Try it
Take the records below and retype them line by line, from the first line through the one containing "ε33^S (static) 13.28"; stop there.

Dataset entries
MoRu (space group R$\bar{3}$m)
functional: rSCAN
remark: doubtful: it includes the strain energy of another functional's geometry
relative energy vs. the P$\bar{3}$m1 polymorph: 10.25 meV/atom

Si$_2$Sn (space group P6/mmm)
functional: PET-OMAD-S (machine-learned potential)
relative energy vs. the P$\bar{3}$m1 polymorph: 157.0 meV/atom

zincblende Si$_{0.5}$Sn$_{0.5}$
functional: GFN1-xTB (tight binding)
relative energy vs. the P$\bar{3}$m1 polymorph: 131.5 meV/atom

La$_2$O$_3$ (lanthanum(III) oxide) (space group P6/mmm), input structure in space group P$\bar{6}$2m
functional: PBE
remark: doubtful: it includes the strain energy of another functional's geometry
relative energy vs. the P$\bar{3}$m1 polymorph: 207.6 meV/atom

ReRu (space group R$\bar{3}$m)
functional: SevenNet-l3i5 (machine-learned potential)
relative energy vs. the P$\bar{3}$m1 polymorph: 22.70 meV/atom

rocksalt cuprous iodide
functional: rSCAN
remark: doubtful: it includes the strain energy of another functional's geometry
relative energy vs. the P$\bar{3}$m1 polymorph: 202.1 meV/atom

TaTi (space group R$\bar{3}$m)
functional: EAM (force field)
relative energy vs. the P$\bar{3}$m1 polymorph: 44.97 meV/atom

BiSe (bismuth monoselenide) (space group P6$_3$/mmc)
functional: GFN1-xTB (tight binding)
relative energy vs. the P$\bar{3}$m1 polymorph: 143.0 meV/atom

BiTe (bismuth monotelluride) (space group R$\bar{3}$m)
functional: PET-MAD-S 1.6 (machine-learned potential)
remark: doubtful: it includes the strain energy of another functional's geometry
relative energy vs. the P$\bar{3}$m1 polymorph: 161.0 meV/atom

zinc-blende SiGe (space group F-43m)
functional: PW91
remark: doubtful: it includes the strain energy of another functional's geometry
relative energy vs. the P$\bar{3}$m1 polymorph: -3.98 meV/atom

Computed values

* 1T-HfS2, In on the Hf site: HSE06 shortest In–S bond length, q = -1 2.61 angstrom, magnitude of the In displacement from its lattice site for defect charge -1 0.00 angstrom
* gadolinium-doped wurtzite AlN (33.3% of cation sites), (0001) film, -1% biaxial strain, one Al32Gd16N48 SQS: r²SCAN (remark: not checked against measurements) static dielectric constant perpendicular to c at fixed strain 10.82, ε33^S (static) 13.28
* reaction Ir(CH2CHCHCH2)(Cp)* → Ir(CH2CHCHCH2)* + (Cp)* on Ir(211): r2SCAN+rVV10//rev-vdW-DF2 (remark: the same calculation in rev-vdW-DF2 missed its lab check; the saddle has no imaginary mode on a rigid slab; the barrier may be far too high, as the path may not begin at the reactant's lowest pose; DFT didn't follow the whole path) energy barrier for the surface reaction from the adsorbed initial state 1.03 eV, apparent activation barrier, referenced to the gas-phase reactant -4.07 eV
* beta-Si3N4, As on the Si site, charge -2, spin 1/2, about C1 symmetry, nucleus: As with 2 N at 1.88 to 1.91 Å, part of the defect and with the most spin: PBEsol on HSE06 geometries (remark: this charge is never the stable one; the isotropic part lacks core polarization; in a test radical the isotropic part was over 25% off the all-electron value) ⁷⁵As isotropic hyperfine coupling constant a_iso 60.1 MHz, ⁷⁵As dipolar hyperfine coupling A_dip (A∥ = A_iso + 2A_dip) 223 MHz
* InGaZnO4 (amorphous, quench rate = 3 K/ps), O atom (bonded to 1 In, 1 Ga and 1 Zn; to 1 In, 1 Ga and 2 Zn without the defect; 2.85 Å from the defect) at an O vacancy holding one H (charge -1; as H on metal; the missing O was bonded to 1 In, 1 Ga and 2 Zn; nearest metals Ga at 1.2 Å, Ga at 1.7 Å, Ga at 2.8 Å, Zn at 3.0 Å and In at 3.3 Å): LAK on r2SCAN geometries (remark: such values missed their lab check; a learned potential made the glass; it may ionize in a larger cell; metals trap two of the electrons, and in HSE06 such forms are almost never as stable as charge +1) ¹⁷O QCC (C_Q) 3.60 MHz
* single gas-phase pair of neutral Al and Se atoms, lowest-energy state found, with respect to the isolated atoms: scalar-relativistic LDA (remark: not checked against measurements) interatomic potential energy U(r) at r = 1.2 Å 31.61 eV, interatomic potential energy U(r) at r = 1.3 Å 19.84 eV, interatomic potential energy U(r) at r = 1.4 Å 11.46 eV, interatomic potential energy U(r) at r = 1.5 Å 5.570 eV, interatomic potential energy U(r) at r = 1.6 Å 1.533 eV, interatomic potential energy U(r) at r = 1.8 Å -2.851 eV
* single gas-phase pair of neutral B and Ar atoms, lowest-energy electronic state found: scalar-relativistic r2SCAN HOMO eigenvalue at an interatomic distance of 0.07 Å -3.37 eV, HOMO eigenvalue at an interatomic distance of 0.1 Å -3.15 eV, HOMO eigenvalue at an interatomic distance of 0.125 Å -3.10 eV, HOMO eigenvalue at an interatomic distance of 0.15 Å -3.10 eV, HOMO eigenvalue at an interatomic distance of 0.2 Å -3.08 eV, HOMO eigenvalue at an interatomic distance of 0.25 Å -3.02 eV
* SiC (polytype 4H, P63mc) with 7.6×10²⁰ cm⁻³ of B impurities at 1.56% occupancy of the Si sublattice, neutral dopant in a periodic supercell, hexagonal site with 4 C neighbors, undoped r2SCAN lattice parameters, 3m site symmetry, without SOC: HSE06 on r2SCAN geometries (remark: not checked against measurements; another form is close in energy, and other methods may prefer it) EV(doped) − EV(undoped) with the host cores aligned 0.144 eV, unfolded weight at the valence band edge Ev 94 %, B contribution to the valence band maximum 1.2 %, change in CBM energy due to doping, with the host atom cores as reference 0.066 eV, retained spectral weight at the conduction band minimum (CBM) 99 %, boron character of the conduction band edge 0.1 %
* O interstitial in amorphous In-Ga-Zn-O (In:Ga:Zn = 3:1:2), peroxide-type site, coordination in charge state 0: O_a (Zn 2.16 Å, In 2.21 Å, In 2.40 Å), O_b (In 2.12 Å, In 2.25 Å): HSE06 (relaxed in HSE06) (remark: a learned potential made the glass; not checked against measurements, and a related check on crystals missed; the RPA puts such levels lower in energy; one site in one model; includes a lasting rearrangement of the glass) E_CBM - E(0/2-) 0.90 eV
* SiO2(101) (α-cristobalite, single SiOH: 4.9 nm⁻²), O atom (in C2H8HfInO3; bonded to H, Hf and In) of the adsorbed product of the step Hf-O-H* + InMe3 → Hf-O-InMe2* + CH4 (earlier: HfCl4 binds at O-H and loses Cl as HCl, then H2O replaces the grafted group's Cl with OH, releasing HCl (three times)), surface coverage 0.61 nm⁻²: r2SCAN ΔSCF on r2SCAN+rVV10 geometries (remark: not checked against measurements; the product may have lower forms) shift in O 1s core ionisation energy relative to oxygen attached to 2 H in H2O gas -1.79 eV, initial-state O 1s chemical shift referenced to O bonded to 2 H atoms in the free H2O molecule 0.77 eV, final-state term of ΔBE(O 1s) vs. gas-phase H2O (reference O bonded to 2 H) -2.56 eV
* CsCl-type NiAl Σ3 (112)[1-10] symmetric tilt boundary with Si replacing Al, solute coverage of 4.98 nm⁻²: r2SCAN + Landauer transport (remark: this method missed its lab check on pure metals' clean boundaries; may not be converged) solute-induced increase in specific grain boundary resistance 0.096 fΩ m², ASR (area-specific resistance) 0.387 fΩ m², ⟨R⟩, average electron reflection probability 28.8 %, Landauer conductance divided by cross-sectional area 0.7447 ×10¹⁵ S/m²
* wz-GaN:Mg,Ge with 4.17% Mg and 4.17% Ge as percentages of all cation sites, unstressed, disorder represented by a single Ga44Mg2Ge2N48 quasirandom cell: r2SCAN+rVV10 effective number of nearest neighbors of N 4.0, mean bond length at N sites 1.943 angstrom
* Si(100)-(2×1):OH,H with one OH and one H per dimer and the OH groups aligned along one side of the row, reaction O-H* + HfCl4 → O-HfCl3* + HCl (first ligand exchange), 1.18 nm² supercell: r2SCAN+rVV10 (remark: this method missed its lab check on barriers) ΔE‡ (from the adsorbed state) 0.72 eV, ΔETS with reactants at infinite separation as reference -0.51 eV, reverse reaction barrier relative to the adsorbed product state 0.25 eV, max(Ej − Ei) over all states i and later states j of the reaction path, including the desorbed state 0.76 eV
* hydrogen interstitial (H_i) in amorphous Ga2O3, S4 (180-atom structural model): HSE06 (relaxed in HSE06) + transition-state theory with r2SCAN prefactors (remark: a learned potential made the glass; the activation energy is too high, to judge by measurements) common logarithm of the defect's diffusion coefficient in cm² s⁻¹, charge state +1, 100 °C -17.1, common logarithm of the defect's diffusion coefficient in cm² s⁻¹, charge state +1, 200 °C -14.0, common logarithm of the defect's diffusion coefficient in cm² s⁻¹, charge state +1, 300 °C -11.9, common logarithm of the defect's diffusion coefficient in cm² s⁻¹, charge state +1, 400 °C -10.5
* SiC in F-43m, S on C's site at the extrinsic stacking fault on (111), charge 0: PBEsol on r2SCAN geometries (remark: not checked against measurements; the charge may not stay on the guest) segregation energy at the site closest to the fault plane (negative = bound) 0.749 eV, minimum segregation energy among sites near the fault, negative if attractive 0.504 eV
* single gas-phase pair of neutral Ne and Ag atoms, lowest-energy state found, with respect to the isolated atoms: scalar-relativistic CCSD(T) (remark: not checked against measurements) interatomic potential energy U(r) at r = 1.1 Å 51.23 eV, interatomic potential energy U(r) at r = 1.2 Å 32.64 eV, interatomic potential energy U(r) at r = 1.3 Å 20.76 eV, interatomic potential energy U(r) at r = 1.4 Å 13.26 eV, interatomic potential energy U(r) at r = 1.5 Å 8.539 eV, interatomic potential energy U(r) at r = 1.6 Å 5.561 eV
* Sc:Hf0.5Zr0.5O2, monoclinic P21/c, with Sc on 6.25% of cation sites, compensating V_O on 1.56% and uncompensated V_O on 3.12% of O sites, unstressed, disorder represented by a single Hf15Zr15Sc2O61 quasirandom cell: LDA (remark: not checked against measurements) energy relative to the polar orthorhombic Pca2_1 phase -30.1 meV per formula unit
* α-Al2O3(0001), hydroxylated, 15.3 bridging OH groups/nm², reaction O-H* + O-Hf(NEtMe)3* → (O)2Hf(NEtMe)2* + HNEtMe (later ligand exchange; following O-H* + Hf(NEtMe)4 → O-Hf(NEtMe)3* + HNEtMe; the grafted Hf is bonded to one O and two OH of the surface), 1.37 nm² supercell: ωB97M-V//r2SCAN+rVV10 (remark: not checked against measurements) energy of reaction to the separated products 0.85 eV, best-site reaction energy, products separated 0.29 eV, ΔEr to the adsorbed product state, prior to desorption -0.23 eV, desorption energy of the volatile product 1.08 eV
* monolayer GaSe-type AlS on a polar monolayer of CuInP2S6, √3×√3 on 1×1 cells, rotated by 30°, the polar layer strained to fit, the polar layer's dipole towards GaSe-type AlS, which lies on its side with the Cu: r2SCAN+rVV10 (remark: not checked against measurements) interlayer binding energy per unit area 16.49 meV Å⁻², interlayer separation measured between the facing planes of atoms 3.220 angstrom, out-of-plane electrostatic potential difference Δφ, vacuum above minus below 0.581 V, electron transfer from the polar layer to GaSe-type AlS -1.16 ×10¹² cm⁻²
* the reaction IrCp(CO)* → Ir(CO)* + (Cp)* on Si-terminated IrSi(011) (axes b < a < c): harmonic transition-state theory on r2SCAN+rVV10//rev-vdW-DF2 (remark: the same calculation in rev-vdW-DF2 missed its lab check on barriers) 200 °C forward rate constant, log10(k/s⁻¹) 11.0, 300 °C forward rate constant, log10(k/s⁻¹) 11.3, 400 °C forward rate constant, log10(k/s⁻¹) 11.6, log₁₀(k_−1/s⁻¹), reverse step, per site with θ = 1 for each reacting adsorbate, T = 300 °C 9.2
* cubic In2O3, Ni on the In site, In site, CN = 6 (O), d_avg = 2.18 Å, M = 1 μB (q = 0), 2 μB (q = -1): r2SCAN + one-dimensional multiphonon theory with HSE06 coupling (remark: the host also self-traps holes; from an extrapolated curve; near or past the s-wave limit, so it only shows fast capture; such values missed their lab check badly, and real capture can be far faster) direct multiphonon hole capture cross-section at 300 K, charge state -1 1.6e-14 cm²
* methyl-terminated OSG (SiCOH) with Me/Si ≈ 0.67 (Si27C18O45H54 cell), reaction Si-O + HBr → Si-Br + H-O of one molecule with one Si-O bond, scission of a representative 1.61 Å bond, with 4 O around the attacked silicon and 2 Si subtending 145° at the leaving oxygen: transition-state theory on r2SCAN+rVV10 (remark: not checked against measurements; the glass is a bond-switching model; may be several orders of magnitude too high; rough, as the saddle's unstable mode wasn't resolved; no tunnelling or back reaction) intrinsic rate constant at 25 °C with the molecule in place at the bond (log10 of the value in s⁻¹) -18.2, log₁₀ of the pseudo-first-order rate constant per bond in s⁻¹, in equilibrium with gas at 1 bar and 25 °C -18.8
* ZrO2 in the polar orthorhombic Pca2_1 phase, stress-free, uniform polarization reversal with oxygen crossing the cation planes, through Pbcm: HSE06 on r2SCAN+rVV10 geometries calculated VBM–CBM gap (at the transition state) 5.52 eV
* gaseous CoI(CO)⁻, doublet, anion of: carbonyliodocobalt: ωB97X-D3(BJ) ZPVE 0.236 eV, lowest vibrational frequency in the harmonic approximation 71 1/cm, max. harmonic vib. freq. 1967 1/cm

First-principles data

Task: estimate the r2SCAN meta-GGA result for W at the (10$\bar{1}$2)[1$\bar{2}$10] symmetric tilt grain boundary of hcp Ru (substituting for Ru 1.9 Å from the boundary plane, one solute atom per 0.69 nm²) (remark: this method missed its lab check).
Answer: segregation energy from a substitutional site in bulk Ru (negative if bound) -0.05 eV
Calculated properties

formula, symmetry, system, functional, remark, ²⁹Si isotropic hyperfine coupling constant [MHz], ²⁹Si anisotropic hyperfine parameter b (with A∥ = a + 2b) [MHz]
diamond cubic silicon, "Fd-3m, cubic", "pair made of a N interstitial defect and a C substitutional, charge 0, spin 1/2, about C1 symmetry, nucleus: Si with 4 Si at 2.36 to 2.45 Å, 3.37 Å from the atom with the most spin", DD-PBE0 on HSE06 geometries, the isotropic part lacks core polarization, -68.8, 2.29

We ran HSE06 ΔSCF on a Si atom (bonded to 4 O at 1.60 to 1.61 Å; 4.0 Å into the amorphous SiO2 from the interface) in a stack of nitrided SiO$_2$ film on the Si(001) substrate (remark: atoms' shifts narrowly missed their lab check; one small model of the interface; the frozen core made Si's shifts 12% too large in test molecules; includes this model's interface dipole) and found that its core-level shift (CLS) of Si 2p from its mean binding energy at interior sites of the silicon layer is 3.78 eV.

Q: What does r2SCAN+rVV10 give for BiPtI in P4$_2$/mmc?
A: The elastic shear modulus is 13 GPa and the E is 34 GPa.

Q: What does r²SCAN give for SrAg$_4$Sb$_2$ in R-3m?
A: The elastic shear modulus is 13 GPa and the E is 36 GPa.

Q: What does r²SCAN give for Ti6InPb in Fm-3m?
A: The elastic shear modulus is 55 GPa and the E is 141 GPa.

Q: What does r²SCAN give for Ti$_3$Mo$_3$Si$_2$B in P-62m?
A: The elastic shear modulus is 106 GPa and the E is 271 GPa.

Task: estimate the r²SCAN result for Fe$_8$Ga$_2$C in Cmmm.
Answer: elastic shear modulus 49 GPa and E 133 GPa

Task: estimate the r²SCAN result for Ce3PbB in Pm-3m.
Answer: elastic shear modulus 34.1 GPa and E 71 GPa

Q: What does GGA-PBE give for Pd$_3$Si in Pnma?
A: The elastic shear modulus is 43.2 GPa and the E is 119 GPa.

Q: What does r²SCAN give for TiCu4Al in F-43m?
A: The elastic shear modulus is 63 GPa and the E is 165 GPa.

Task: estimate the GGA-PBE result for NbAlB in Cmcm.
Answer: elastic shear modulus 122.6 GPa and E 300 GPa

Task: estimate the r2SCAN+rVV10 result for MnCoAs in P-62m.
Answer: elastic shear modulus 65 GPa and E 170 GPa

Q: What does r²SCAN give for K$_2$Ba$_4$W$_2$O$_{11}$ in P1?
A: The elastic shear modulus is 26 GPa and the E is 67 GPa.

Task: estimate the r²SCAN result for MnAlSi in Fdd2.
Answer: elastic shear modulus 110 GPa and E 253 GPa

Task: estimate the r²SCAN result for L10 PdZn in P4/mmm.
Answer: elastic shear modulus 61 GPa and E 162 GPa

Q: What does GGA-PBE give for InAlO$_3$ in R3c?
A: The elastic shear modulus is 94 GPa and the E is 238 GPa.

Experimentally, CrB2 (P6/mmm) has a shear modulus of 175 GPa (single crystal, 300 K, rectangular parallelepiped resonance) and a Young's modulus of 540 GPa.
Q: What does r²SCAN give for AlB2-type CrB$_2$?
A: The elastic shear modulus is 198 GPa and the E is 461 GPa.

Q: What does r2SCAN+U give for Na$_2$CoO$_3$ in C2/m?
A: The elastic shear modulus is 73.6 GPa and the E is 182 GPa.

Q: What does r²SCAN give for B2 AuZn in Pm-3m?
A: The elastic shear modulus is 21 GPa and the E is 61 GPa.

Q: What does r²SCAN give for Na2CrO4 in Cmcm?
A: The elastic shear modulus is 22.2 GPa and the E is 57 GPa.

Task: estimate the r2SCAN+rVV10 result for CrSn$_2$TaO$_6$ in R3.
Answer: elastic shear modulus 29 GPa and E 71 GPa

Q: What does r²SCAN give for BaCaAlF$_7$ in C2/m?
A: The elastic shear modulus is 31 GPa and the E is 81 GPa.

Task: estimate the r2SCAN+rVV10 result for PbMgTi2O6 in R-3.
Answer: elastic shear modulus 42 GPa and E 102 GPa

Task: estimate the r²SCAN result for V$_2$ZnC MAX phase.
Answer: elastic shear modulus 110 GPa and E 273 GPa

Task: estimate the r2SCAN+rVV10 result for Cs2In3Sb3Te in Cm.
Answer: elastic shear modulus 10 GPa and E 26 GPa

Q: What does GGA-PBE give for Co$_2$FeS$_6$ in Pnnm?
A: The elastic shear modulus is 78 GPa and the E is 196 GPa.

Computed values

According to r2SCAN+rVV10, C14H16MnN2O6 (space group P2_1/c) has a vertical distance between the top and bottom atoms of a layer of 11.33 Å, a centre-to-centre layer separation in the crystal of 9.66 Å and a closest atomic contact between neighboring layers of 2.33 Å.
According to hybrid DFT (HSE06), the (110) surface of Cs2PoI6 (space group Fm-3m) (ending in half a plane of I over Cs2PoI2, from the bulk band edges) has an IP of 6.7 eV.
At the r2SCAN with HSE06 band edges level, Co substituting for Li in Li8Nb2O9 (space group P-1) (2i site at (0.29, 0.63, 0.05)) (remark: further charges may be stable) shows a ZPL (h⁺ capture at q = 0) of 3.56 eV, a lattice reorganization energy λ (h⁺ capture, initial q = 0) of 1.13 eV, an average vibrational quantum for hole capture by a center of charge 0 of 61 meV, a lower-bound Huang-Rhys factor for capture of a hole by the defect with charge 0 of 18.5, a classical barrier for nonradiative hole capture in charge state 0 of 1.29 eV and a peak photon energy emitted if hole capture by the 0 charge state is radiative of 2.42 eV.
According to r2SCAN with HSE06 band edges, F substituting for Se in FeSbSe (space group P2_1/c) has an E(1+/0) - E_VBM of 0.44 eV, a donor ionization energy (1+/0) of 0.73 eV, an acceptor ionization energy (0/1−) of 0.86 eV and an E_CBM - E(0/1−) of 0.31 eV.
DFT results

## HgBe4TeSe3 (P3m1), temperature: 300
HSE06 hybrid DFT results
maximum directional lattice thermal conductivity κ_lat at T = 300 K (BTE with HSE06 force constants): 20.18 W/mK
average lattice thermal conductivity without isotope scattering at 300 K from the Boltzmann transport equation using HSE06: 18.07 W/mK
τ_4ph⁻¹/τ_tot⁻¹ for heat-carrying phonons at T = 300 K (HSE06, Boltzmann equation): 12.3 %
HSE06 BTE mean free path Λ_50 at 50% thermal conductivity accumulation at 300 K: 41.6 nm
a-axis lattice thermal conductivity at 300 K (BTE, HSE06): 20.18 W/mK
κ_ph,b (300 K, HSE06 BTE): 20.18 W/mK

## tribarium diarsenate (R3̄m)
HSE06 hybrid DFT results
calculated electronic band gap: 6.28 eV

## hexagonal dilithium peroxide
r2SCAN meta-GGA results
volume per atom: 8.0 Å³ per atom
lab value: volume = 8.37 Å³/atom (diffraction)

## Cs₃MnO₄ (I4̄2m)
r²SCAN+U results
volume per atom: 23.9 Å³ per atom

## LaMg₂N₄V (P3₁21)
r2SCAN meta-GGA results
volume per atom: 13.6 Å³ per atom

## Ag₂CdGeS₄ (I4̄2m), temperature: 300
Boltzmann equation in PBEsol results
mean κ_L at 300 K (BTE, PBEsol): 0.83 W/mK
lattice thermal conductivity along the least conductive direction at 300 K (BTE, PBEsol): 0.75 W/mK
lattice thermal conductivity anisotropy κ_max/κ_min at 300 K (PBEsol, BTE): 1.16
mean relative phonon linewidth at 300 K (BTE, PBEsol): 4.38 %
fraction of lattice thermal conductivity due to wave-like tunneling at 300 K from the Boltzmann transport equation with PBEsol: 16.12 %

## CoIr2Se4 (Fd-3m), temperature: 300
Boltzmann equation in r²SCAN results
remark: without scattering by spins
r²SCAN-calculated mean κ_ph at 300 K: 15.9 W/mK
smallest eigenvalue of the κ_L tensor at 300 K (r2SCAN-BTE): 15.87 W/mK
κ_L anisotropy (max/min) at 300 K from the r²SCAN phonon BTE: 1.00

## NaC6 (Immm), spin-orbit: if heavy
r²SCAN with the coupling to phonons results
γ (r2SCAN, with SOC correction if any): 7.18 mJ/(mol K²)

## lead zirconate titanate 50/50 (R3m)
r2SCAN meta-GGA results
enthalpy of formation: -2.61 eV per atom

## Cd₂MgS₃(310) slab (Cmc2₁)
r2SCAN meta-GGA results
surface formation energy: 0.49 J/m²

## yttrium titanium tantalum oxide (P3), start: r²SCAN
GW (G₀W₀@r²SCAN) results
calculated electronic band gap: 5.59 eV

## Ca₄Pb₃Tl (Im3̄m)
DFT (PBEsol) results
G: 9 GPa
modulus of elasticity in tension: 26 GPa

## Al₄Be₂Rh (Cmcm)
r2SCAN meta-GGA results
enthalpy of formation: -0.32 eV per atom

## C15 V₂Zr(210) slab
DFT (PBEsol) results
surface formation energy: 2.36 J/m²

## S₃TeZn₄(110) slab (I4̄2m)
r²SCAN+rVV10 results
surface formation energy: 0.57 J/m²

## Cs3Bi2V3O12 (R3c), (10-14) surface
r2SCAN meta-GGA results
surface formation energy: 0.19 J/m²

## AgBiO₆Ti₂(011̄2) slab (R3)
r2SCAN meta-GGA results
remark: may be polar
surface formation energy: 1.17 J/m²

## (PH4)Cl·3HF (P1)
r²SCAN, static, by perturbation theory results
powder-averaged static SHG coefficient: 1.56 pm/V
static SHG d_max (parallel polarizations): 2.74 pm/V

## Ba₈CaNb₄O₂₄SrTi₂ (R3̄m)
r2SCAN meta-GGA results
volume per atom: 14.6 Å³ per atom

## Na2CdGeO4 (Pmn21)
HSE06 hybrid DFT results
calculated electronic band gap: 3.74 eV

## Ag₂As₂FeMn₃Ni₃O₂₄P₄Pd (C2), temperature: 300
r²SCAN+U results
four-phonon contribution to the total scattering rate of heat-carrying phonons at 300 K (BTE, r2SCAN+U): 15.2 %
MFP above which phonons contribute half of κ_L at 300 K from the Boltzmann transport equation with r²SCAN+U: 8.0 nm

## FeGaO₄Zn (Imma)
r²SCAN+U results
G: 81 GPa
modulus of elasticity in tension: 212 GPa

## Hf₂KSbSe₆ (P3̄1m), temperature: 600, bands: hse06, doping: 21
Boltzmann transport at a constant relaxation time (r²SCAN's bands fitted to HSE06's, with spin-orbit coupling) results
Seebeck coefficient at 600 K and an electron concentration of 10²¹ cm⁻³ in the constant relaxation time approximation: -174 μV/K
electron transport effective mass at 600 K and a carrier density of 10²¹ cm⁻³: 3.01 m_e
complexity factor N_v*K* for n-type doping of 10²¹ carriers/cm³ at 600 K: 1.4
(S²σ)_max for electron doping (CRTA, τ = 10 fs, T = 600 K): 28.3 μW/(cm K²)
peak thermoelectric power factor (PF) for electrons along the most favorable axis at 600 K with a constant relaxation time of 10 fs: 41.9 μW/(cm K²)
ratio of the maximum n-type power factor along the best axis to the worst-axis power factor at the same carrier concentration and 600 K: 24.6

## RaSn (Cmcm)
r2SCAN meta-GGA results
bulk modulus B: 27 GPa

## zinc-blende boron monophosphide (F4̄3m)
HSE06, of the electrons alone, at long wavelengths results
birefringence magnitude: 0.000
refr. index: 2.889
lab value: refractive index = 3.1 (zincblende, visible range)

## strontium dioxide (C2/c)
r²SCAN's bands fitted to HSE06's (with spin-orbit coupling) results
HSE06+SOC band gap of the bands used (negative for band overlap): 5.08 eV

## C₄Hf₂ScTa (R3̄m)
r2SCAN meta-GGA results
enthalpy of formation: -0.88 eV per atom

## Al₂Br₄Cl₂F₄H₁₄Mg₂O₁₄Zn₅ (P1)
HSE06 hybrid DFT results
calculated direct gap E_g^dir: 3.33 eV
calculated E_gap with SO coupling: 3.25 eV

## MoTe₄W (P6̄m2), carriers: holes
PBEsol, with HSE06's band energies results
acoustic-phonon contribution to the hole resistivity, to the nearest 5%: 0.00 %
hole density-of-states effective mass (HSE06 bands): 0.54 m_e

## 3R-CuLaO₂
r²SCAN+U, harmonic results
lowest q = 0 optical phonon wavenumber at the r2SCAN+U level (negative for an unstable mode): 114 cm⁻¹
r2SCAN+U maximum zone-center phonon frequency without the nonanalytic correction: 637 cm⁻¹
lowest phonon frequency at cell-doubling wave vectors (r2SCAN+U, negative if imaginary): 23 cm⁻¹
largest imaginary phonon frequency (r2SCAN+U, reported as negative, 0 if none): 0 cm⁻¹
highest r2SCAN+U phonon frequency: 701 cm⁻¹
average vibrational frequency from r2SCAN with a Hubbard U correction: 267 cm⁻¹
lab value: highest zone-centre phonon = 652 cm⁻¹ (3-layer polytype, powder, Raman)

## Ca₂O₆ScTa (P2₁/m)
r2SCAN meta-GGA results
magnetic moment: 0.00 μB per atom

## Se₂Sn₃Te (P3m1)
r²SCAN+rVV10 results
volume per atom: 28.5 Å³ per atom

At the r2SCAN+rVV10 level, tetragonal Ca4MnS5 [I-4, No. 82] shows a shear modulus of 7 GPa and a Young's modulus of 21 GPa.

Task answer
MoRu (space group R$\bar{3}$m)
functional: rSCAN
remark: doubtful: it includes the strain energy of another functional's geometry
relative energy vs. the P$\bar{3}$m1 polymorph: 10.25 meV/atom

Si$_2$Sn (space group P6/mmm)
functional: PET-OMAD-S (machine-learned potential)
relative energy vs. the P$\bar{3}$m1 polymorph: 157.0 meV/atom

zincblende Si$_{0.5}$Sn$_{0.5}$
functional: GFN1-xTB (tight binding)
relative energy vs. the P$\bar{3}$m1 polymorph: 131.5 meV/atom

La$_2$O$_3$ (lanthanum(III) oxide) (space group P6/mmm), input structure in space group P$\bar{6}$2m
functional: PBE
remark: doubtful: it includes the strain energy of another functional's geometry
relative energy vs. the P$\bar{3}$m1 polymorph: 207.6 meV/atom

ReRu (space group R$\bar{3}$m)
functional: SevenNet-l3i5 (machine-learned potential)
relative energy vs. the P$\bar{3}$m1 polymorph: 22.70 meV/atom

rocksalt cuprous iodide
functional: rSCAN
remark: doubtful: it includes the strain energy of another functional's geometry
relative energy vs. the P$\bar{3}$m1 polymorph: 202.1 meV/atom

TaTi (space group R$\bar{3}$m)
functional: EAM (force field)
relative energy vs. the P$\bar{3}$m1 polymorph: 44.97 meV/atom

BiSe (bismuth monoselenide) (space group P6$_3$/mmc)
functional: GFN1-xTB (tight binding)
relative energy vs. the P$\bar{3}$m1 polymorph: 143.0 meV/atom

BiTe (bismuth monotelluride) (space group R$\bar{3}$m)
functional: PET-MAD-S 1.6 (machine-learned potential)
remark: doubtful: it includes the strain energy of another functional's geometry
relative energy vs. the P$\bar{3}$m1 polymorph: 161.0 meV/atom

zinc-blende SiGe (space group F-43m)
functional: PW91
remark: doubtful: it includes the strain energy of another functional's geometry
relative energy vs. the P$\bar{3}$m1 polymorph: -3.98 meV/atom

Computed values

* 1T-HfS2, In on the Hf site: HSE06 shortest In–S bond length, q = -1 2.61 angstrom, magnitude of the In displacement from its lattice site for defect charge -1 0.00 angstrom
* gadolinium-doped wurtzite AlN (33.3% of cation sites), (0001) film, -1% biaxial strain, one Al32Gd16N48 SQS: r²SCAN (remark: not checked against measurements) static dielectric constant perpendicular to c at fixed strain 10.82, ε33^S (static) 13.28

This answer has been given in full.